Monday, March 3, 2014

Roswell: ET vs. Project Mogul: Part Two

Here are some further thoughts about that July 1947 Roswell “flying saucer” that crashed or crashed-landed outside of that town, with some additional emphasis on the prosaic Project Mogul explanation that explains all – not.

Continued from Part One.

The General Ramey Photo-Op: The whole photo-op that was staged in Forth Worth was clearly to reinforce the new official line that Roswell wreckage was just balloon material, and any book about Roswell will contain one or more of the official photographs taken by both civilian photographers and a base photographer. As far as the photographers were concerned, it was an all look but don’t touch quickie session – in and out ASAP. Present were of course Brigadier General Roger Ramey; Ramey’s Chief-of-Staff Colonel Thomas J. DuBose; Major Jesse Marcel (who wasn’t allowed to say one word; just pose and smile for the camera and grin and bear the embarrassment); and Warrant Officer Irving Newton, the base weather officer whose presence was just to confirm for the record that the wreckage displayed was that from a weather balloon.

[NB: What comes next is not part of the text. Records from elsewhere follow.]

formula & space group & theory & Debye temperature θ$_D$ [K] \\
\hline
AgCsZnSiSe4 & I-4 & ML-r²SCAN & 185 \\
ZrPtZn4 & P6/mmm & ML-r²SCAN & 324 \\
Machine-learning estimates for known or invented materials (not first-principles results):

At the ML-r²SCAN level, Ag3Al4Sr3Sb3Te9S6 (space group P-1) shows a formation energy per atom of -0.9 eV per atom.

At the ML-r²SCAN level, Zr2MgSe4 (space group P2/m) shows a formation energy per atom of -1.5 eV per atom.

At the ML-r2SCAN+rVV10 level, KLiBr2 (space group Cmcm) shows a formation energy per atom of -1.9 eV per atom.

At the ML-r²SCAN level, ZnAg6Sb (space group P4/mmm) shows a formation energy per atom of 0.0 eV per atom.

At the ML-r²SCAN level, Hf2Ra2O5 (space group P4/mmm) shows a formation energy per atom of -3.2 eV per atom.

According to ML-r²SCAN, Nb6Li5KO12 (space group P-3m1) has a formation energy per atom of -2.5 eV per atom.

At the ML-r2SCAN+rVV10 level, SnNi2As (space group P2/m) shows a formation energy per atom of -0.3 eV per atom.

At the ML-r²SCAN level, Ga2Ir4CrMg (space group P4/mmm) shows a formation energy per atom of -0.5 eV per atom.

At the ML-r²SCAN level, ThGa2O5 (space group P21/c) shows a formation energy per atom of -2.8 eV per atom.

According to ML-r2SCAN+rVV10, HfBeSr2S5 (space group Cmc21) has a formation energy per atom of -2.0 eV per atom.

At the ML-r²SCAN level, CeGd2As3PdRh2 (space group I4/m) shows a formation energy per atom of -1.2 eV per atom.

At the ML-HSE06+D3 level, Nb2GeMoC6S10 (space group P-1) shows a formation energy per atom of -0.5 eV per atom.

At the ML-r²SCAN level, GaMnVMg (space group F-43m) shows a formation energy per atom of -0.1 eV per atom.

According to ML-r2SCAN+rVV10, RbHoSe2 (space group P63/mmc) has a formation energy per atom of -2.0 eV per atom.

According to ML-r²SCAN, Pa2MgBa3O9 (space group P-3m1) has a formation energy per atom of -3.5 eV per atom.

At the ML-r2SCAN+rVV10 level, Y2O2S (space group P-1) shows a formation energy per atom of -3.5 eV per atom.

Compound  Space group  Method  Predicted VBM–CBM gap [eV]
Al3Ga2KTe2Se6  C2  ML-r2SCAN+rVV10  2.27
* Al3Tb5Se2 (space group R-3m), (0001) facet: ML-r2SCAN γ_surf 1.1 J/m²
* Cu2AgSbTe4 (space group I-4), (1 0 0) facet: ML-r2SCAN γ_surf 0.3 J/m²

{"formula": "Rb2MoO4", "sg": "Fd-3m", "xc": "ML-G0W0 with spin-orbit coupling", "predicted energy gap [eV]": 7.46}
{"formula": "cadmium(0001) deposited on K-terminated potassium magnesium fluoride (001)", "xc": "ML-r2SCAN+rVV10 with HSE06 band edges", "n-SBH [eV]": 4.78}
{"formula": "TiN(001) on LaInO3(100) (orthorhombic perovskite structure)", "xc": "ML-r2SCAN+rVV10 with HSE06 band edges", "n-SBH [eV]": 0.78}
{"formula": "Na3SbO3", "sg": "I-43m, No. 217", "case": "point defect Cl_O", "xc": "ML-r2SCAN with HSE06 band edges", "remark": "further charges may be stable", "(+/0) charge transition level above the VBM [eV]": 1.99}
Surrogate-model predictions for materials that may not exist (not simulated directly).

Crystal  Symmetry  Theory  Remark  Result
Sn2La3  P4/mbm  ML-r2SCAN, quasi-harmonic to first order  -  r²SCAN orientation-averaged coefficient of linear thermal expansion at room temperature 11.4 ×10⁻⁶ K⁻¹
BaGe6 contact on InAs(001)  -  ML-r2SCAN with HSE06 band edges  this method failed a lab check  n-type SBH -0.61 eV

It should have been sufficient IMHO for General Ramey to just issue a press statement downplaying the Roswell event with the weather balloon cover-up, or cover story, and ordering all other relevant RAAF personnel to back up that weather balloon tale if asked (an order which of course General Ramey, well, so ordered), and thus letting the story quickly fade away as having been explained by something mundane.

Instead, General Ramey goes over-the-top at far greater expense (and exposure) to strut the public stage and demonstrate the (apparent) reality of the weather balloon story or explanation with actual weather balloon materials and actual photographic ‘evidence’ of same. Of course you don’t have to be Sherlock Holmes to figure out that what was photographed in General Ramey’s office may not had any connection whatever with the actual Roswell debris. The photo-op wasn’t really evidence since there was ample opportunity to substitute real weather balloon debris for the Roswell wreckage before-the-fact. You don’t have to watch too many whodunits to realise the numerous ways of the slight-of-hand.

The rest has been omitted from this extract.